The variables that are all set to NA are the Passenger class, Nationality of Passenger, and Companionship. Some of the Gender variables and Age variables are also NA.
We need to pay attention to the fact that there are some variables not available for all of the ships. When a variable is not available, all values will be missing.
The variables that are the same are the variables that characterize the ship. This includes Ship id, the year of the ship, nationality of the ship, women and children first, cause, the number of passengers, the number of women passengers, ship size, and length of voyage.
Variables that have the same value for every observation means that the variable represents the ship’s characteristics.
For the SS Princess Alice the passenger class is not available. I do notice that the crew is not as enoromous as the RMS Titanic.
Now let’s get some descrptive information about the people on the ship using the crosstab function. The variables we are interested in in the RMS_Titanic data set are: Gender, Passenger Class, Crew, Survival.
#Here is the first. You add the others.
table(SS_Princess_Alice$Gender)
##
## 0 1
## 377 460
table(SS_Princess_Alice$`Passenger Class`)
## < table of extent 0 >
table(SS_Princess_Alice$Crew)
##
## 0 1
## 858 37
table(SS_Princess_Alice$Survival)
##
## 0 1
## 718 177
We would also like to know about the proportion who are 15 and under. The problem is that the Child variable is all missing and age is given in years. Let’s update the Child variable with information from the Age variable and then run the crosstab. (For your other ship you need to see if this is necessary and possible. You may need to do other similar things with other variables.)
SS_Princess_Alice$Child <- as.numeric(SS_Princess_Alice$Age) <= 15
# Add the crosstab below
table(SS_Princess_Alice$Child)
##
## FALSE TRUE
## 430 151
SS_Princess_Alice$Child <- as.numeric(SS_Princess_Alice$Age) <= 15 does.This code separates the age of for children under 15 and adults.

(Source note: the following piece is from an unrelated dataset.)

[PET-OMat-S (machine-learned potential)] W₅TiNi₂ in P4̄m2: cell volume per atom = 14.9 A^3/atom
[DD-RSH-CAM] SrCaMg4O6 in C2/m: theoretical band gap = 6.57 eV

According to the data, it is apparent that women made up about 57% of the recorded passengers. The amount of children that were on the ship was at an average of 4%. Futhermore, the ages of the passengers varied 0 to 92. However, there were 317 people’s ages that were not available. The crew did not make up a big proportion of the enitre passenger count. The crew only counted for 4%. The companionship was not available. Therefore, it can be difficult to tell if there were many families that boarded the ship together. Women and children were saved first however, survival was only around 20%.